_PROBLEM DETAILS_
Which lines come from the start of the records through the line that holds "W2Mo2STe7 (started in P1), relaxed in rVV10"? Write them out word for word.

[Collected data entries]
Relaxed structures: W2Mo2STe7

One point defect at a time was put into W2Mo2STe7: Mo interstitial; H interstitial. The perfect cell has 24 atoms. Its lattice was held, and the atoms relaxed.

W2Mo2STe7 (P1), relaxed in r2SCAN+rVV10 (our DFT code):
24
Lattice="1.253 -3.4894 -5.9106 1.253 3.4894 -5.9106 13.1977 -1.7447 5.8552" pbc="T T T"
S 4.057 0 -9.462
Mo 5.055 0 -7.245
Te 3.068 -1.745 -6.565
Te 3.068 1.744 -6.565
Te 10.278 0 -6.074
Te 6.565 -1.745 -5.819
W 11.844 -1.745 -4.71
W 4.397 -1.744 -4.164
W 4.397 1.745 -4.164
S 2.804 0 -3.551
Te 9.656 -1.745 -3.111
Te 9.656 1.745 -3.111
Te 6.048 -3.489 -2.859
Te 6.048 0 -2.859
Te 13.205 -1.745 -2.367
Mo 11.224 -3.489 -1.751
Mo 11.224 0 -1.751
Mo 3.802 0 -1.335
Te 9.025 0 -0.163
Te 5.312 -1.745 0.091
Te 12.584 -3.489 0.6
Te 12.584 0 0.6
W 10.591 -1.745 1.2
Te 11.952 -1.745 3.544

W2Mo2STe7 (started in P1), relaxed in rVV10 (our DFT code) (doubtful: it relaxed to a cell whose proportions differ from the given one's by over 8%):
{"group": "Cm", "cell": {"a": 28.95, "b": 3.546, "c": 6.138, "beta": 102.16}, "sites": [["Mo", "2a", 0.124, 0.5, 0.959], ["Mo", "2a", 0.3783, 0.5, 0.5325], ["S", "2a", 0.4298, 0.5, 0.2597], ["Te", "2a", 0.0586, 0.5, 0.228], ["Te", "2a", 0.0591, 0, 0.7264], ["Te", "2a", 0.1892, 0, 0.8572], ["Te", "2a", 0.1896, 0.5, 0.3564], ["Te", "2a", 0.3106, 0.5, 0.142], ["Te", "2a", 0.3147, 0, 0.6492], ["Te", "2a", 0.443, 0, 0.7756], ["W", "2a", 0.1243, 0, 0.4584], ["W", "2a", 0.3786, 0, 0.0556]]}

W2Mo2STe7 (started in P1), relaxed in vdW-DF3-opt2 (Quantum ESPRESSO):
{"group": "Cm", "cell": {"a": 28.594, "b": 3.494, "c": 6.046, "beta": 102.11}, "sites": [["Mo", "2a", 0.1242, 0.5, 0.9596], ["Mo", "2a", 0.3782, 0.5, 0.5319], ["S", "2a", 0.43, 0.5, 0.2603], ["Te", "2a", 0.0582, 0.5, 0.2277], ["Te", "2a", 0.0587, 0, 0.7264], ["Te", "2a", 0.1899, 0, 0.8581], ["Te", "2a", 0.1904, 0.5, 0.3572], ["Te", "2a", 0.3099, 0.5, 0.1413], ["Te", "2a", 0.314, 0, 0.6481], ["Te", "2a", 0.4432, 0, 0.7754], ["W", "2a", 0.1245, 0, 0.4585], ["W", "2a", 0.3785, 0, 0.0556]]}

A neutral Mo interstitial in W2Mo2STe7 (P1), 24-atom cell, spin-polarized, relaxed in r2SCAN+rVV10 (our DFT code) (doubtful: the result may have an error that comes from the set-up or the analysis):
25
Lattice="1.253 -3.4894 -5.9106 1.253 3.4894 -5.9106 13.1977 -1.7447 5.8552" pbc="T T T"
S 3.692 0.009 -9.602
Mo 5.108 0.027 -7.68
Te 3.098 -1.796 -6.648
Te 3.07 1.785 -6.64
Te 10.33 -0.003 -6.139
Te 6.534 -1.81 -5.935
Mo 4.638 0.008 -5.269
W 11.898 -1.749 -4.784
W 4.332 -2.088 -4.002
W 4.328 2.094 -3.995
S 2.756 0.009 -3.7
Te 9.712 -1.741 -3.188
Te 9.71 1.739 -3.187
Te 6.084 0.002 -2.967
Te 6.331 -3.485 -2.87
Te 13.25 -1.747 -2.437
Mo 11.268 -3.491 -1.826
Mo 11.273 0 -1.822
Mo 3.803 -0.031 -1.544
Te 9.071 0.001 -0.238
Te 5.308 -1.693 -0.005
Te 12.63 -3.487 0.522
Te 12.634 -0.003 0.525
W 10.64 -1.742 1.124
Te 11.999 -1.744 3.468

A neutral Mo interstitial in W2Mo2STe7 (P1), 24-atom cell, spin-polarized, relaxed in rVV10 (our DFT code) (doubtful: it relaxed to a cell whose proportions differ from the given one's by over 8%):
25
Lattice="1.271 -3.5459 -6.0054 1.271 3.5459 -6.0054 13.2125 -1.7729 5.9122" pbc="T T T"
S 3.699 0.006 -9.764
Mo 5.131 0.026 -7.81
Te 3.1 -1.827 -6.764
Te 3.076 1.817 -6.757
Te 10.343 -0.002 -6.263
Te 6.58 -1.842 -6.043
Mo 4.657 0.006 -5.357
W 11.941 -1.778 -4.89
W 4.341 -2.119 -4.063
W 4.338 2.119 -4.052
S 2.738 0.01 -3.778
Te 9.721 -1.768 -3.265
Te 9.72 1.767 -3.264
Te 6.145 0.001 -3.03
Te 6.378 -3.541 -2.927
Te 13.314 -1.775 -2.502
Mo 11.301 -3.547 -1.879
Mo 11.306 0 -1.875
Mo 3.818 -0.027 -1.606
Te 9.064 0.002 -0.269
Te 5.331 -1.716 -0.018
Te 12.689 -3.543 0.506
Te 12.694 -0.004 0.508
W 10.664 -1.769 1.113
Te 12.044 -1.772 3.495

A neutral H interstitial in W2Mo2STe7 (P1), 24-atom cell, relaxed in r2SCAN+rVV10 (our DFT code):
25
Lattice="1.253 -3.4894 -5.9106 1.253 3.4894 -5.9106 13.1977 -1.7447 5.8552" pbc="T T T"
S 4.021 0.027 -9.548
Mo 5.023 0.022 -7.337
Te 3.029 -1.719 -6.651
Te 3.049 1.773 -6.659
Te 10.31 0.026 -6.047
Te 6.529 -1.712 -5.9
W 11.846 -1.945 -4.857
W 4.36 -1.721 -4.248
W 4.36 1.775 -4.249
H 11.62 -3.463 -3.776
S 2.771 0.027 -3.634
Te 9.672 -1.655 -3.129
Te 9.673 1.708 -3.128
Te 6.013 0.028 -2.952
Te 6.023 -3.463 -2.944
Te 13.139 -1.654 -2.398
Mo 11.201 -3.462 -1.785
Mo 11.141 0.027 -1.492
Mo 3.776 0.031 -1.419
Te 8.734 0.026 -0.234
Te 5.274 -1.724 0.007
Te 12.488 -3.463 0.599
Te 12.824 0.026 0.653
W 10.593 -1.492 1.053
Te 11.885 -1.782 3.512

A neutral H interstitial in W2Mo2STe7 (P1), 24-atom cell, relaxed in rVV10 (our DFT code) (doubtful: it relaxed to a cell whose proportions differ from the given one's by over 8%):
25
Lattice="1.271 -3.5459 -6.0054 1.271 3.5459 -6.0054 13.2125 -1.7729 5.9122" pbc="T T T"
S 4.034 0.026 -9.715
Mo 5.05 0.021 -7.475
Te 3.024 -1.747 -6.772
Te 3.049 1.801 -6.783
Te 10.322 0.027 -6.165
Te 6.578 -1.739 -6.009
W 11.888 -1.978 -4.964
W 4.373 -1.75 -4.328
W 4.373 1.804 -4.328
S 2.766 0.028 -3.707
Te 9.68 -1.683 -3.197
Te 9.68 1.737 -3.197
Te 6.072 -3.52 -3.007
Te 6.06 0.028 -3.016
Te 13.199 -1.683 -2.458
Mo 11.231 -3.519 -1.829
Mo 3.786 0.033 -1.461
Mo 11.171 0.026 -1.529
Te 8.718 0.027 -0.261
Te 5.304 -1.753 -0.01
Te 12.546 -3.518 0.59
Te 12.892 0.027 0.645
W 10.616 -1.513 1.042
H 10.389 0.028 2.134
Te 11.927 -1.809 3.548

A neutral H interstitial in W2Mo2STe7 (P1), 24-atom cell, relaxed in vdW-DF3-opt2 (Quantum ESPRESSO):
25
Lattice="1.2527 -3.4938 -5.9153 1.2527 3.4938 -5.9153 13.0544 -1.7469 5.8304" pbc="T T T"
S 3.97 0.026 -9.563
Mo 4.988 0.021 -7.359
Te 2.975 -1.721 -6.669
Te 2.999 1.776 -6.678
Te 10.164 0.027 -6.085
Te 6.514 -1.713 -5.909
W 11.735 -1.924 -4.882
W 4.32 -1.725 -4.254
W 4.319 1.778 -4.254
H 11.512 -3.467 -3.805
S 2.721 0.027 -3.644
Te 9.539 -1.663 -3.153
Te 9.54 1.715 -3.154
Te 6.004 0.028 -2.959
Te 6.017 -3.468 -2.949
Te 13.051 -1.663 -2.415
Mo 11.089 -3.468 -1.796
Mo 11.035 0.026 -1.527
Mo 3.742 0.033 -1.434
Te 8.61 0.027 -0.259
Te 5.258 -1.727 0.001
Te 12.417 -3.467 0.583
Te 12.73 0.027 0.636
W 10.482 -1.516 1.033
Te 11.798 -1.779 3.499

_WRITTEN SOLUTION_
Relaxed structures: W2Mo2STe7

One point defect at a time was put into W2Mo2STe7: Mo interstitial; H interstitial. The perfect cell has 24 atoms. Its lattice was held, and the atoms relaxed.

W2Mo2STe7 (P1), relaxed in r2SCAN+rVV10 (our DFT code):
24
Lattice="1.253 -3.4894 -5.9106 1.253 3.4894 -5.9106 13.1977 -1.7447 5.8552" pbc="T T T"
S 4.057 0 -9.462
Mo 5.055 0 -7.245
Te 3.068 -1.745 -6.565
Te 3.068 1.744 -6.565
Te 10.278 0 -6.074
Te 6.565 -1.745 -5.819
W 11.844 -1.745 -4.71
W 4.397 -1.744 -4.164
W 4.397 1.745 -4.164
S 2.804 0 -3.551
Te 9.656 -1.745 -3.111
Te 9.656 1.745 -3.111
Te 6.048 -3.489 -2.859
Te 6.048 0 -2.859
Te 13.205 -1.745 -2.367
Mo 11.224 -3.489 -1.751
Mo 11.224 0 -1.751
Mo 3.802 0 -1.335
Te 9.025 0 -0.163
Te 5.312 -1.745 0.091
Te 12.584 -3.489 0.6
Te 12.584 0 0.6
W 10.591 -1.745 1.2
Te 11.952 -1.745 3.544

W2Mo2STe7 (started in P1), relaxed in rVV10 (our DFT code) (doubtful: it relaxed to a cell whose proportions differ from the given one's by over 8%):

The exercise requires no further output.